The nearest neighbor approach is expensive in terms of memory requirements because the entire “training” set must be stored in perpetuity.
The nearest neighbor approach is expensive in terms of compute time because the algorithm must be run in full every time a new prediction is to be made.
The nearest neighbors algorithm is non-parametric and no functional form is estimated.
- This means that nearest neighbors does not result in an interpretable model like linear regression, logistic regression, decision trees, or others do.

Where nearest neighbor approaches have the drawbacks cited above, they do have some significant advantages. In particular, they can approximate very complex decision boundaries. We can also tune the parameter \(k\) in order to obtain an appropriately flexible boundary.

Regression and Classification

It is worth noting that \(k\) nearest neighbors can be used in both the classification and regression settings.

For classification, each neighbor provides a vote for the class of the new observation and the plurality wins.
For regression, the value of the response for each of the nearest neighbors are averaged to obtain the predicted response for the new observation.

How to Implement in `{tidymodels}`

A KNN classifier is a model class (that is, a model specification). We define our intention to build a KNN classifier using

knn_clf_spec <- nearest_neighbor() %>%
  set_engine("kknn") %>%
  set_mode("classification")

K Nearest Neighbors can be used for both regression and classification. For this reason, the line to set_mode() is required when declaring the model specification.

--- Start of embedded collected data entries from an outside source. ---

Formula & Space group & Case & Functional & Result \\
\hline
Hf2S6Zr & C2/m & - & HSE06@PBE & theoretical smallest direct gap 1.967 eV \\
Al2PCl & Pmn21 & sheet, 2 layers & RPBE+D3 & ionization energy 6.02 eV \\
DFT results

Compound  Case  Theory  Remark  Energy of the segregated solute minus that of the solute on a substitutional site in bulk TiSi2 [eV]
C substituting for Si at the (131) twin boundary in C54 TiSi2  substituting for Si 0.4 Å from the boundary plane, one solute atom per 0.73 nm², with a the shortest axis and c the longest  DFT-r2SCAN  not checked against measurements; the solute relaxes over 1 Å off that site  -1.28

Computed values

With PBEsol, we obtain for Al₄NP₃ (P4̄m2) a mean electron effective mass of 0.24 electron masses.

Simulation summary

Within r2SCAN+rVV10, Al1 As3 In2 [I-4m2] is found to have a calculated VBM–CBM gap of 0.8 eV.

First-principles data

HSE06 ΔSCF on r²SCAN+rVV10 geometries run on HfO2 (amorphous, 6.7 surface OH per nm²), Hf atom (bonded to 4 I, and to 2 O of the surface) of intact adsorbed HfI4, adsorbed at a surface density of 0.84 × 10¹⁴ per cm² (remark: its lab check passed, but had no case like this; one small patch, and a learned potential made the glass; its calibration, in a metal, may not carry over; less sure for a transition metal in a compound) finished: Hf 4f7/2 XPS binding energy referred to the vacuum level of the surface before adsorption and calibrated to a single measured peak = 21.46 eV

[DFT-r2SCAN] InSn5 [Cmmm]: ρλ along the worst axis = 7.76 ×10⁻¹⁶ Ω m²
[DFT-r2SCAN] Ba2SrAu2 [P4/mbm]: ρλ along the worst axis = 33.9 ×10⁻¹⁶ Ω m²
[DFT-r2SCAN] Hf₂InN [#160]: ρλ along the worst axis = 23.1 ×10⁻¹⁶ Ω m²
[DFT-r2SCAN] Mg₅Pd₄Zn₄ [#87]: ρλ along the worst axis = 14.7 ×10⁻¹⁶ Ω m²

Calculated properties

According to r²SCAN, As1 N1 Y2 (space group P4/mmm) (at 2.5 GPa) has a lowest optical phonon frequency at Γ (imaginary shown as negative) of -180.0 1/cm.
According to DFT-LDA, rubidium tellurate (space group I4̄2m) has a lowest optical phonon frequency at Γ (imaginary shown as negative) of 48.01 1/cm, a mean electronic dielectric constant ε_∞ of 2.190, a zero-frequency electronic refractive index (directional average) of 1.480 and a double refraction (n_e − n_o) of -0.010.
At the r²SCAN level, Al1 H1 Na1 Sb1 (space group P6₃mc) shows a lowest optical phonon frequency at Γ (imaginary shown as negative) of 42.75 1/cm.
At the SG4 level, CaCl2-type platinum dioxide (-3% uniaxial strain along [001]) shows a lowest optical phonon frequency at Γ (imaginary shown as negative) of 178.7 1/cm.
According to PET-MAD-S 1.6 (machine-learned potential), RhPdCuAl (space group F-43m) has a lowest optical phonon frequency at Γ (imaginary shown as negative) of 174.3 1/cm.
According to EAM (force field), Ti2MoCu (space group Fm-3m) has a lowest optical phonon frequency at Γ (imaginary shown as negative) of 193.3 1/cm.
According to PET-OMat-S+D3(BJ) (machine-learned potential), ScTaO4 (space group C2/c) (-2.4% biaxial strain in the (001) plane) has a lowest optical phonon frequency at Γ (imaginary shown as negative) of 117.0 1/cm.
According to GGA-PBEsol, Cd1 Cl6 Cs1 Tl1 (space group P312) (-1.5% biaxial strain in the (0001) plane) has a lowest optical phonon frequency at Γ (imaginary shown as negative) of 43.12 1/cm, a mean electronic dielectric constant ε_∞ of 2.991 and a zero-frequency electronic refractive index (directional average) of 1.730.
According to DFT-LDA, Bi1 Cu1 Zn1 (space group F4̄3m) has a lowest optical phonon frequency at Γ (imaginary shown as negative) of 96.68 1/cm.
At the HSE12 level, Al1 H5 K2 (space group P4/mmm) shows a lowest optical phonon frequency at Γ (imaginary shown as negative) of 101.4 1/cm.
According to HSE, As1 Na2 O4 Y1 (space group P2/m) has a lowest optical phonon frequency at Γ (imaginary shown as negative) of -336.2 1/cm.
At the PET-OMat-S (machine-learned potential) level, Hf3ZrGe4Sb4 (space group I4mm) (at 4 GPa) shows a lowest optical phonon frequency at Γ (imaginary shown as negative) of 80.30 1/cm.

The line to set_engine() above is unnecessary since kknn is the default engine. There are other available engines though.

Hyperparameters and Other Extras

Like other model classes, nearest neighbors have tunable hyperparameters. They are

neighbors, which determines the number of voting neighbors to determine the model’s ultimate prediction on a new observation.
- Remember, the fewer voting neighbors, the more flexible the model is.
weight_func determines how we’ll compute distances between observations. More than just Euclidean distance ("rectangular") are available.

You can see the full {parsnip} documentation for nearest_neighbor() here.

Summary

In this notebook we learned a bit about the \(k\) nearest neighbors algorithm. In particular, we saw that this is a distance-based algorithm which can be used for either regression or classification. We also saw that it is a non-parametric method which does not result in a model and cannot be interpreted. The algorithm is run every time a new prediction is to be made, making nearest neighbors an expensive algorithm in terms of both space and time. While nearest neighbors has its drawbacks it is a powerful technique which can fit very complex decision boundaries in the classification setting and can approximate complex functions well in the regression setting. Nearest neighbors also makes no distribution assumptions about the underlying data – only that observations are most similar to those around them.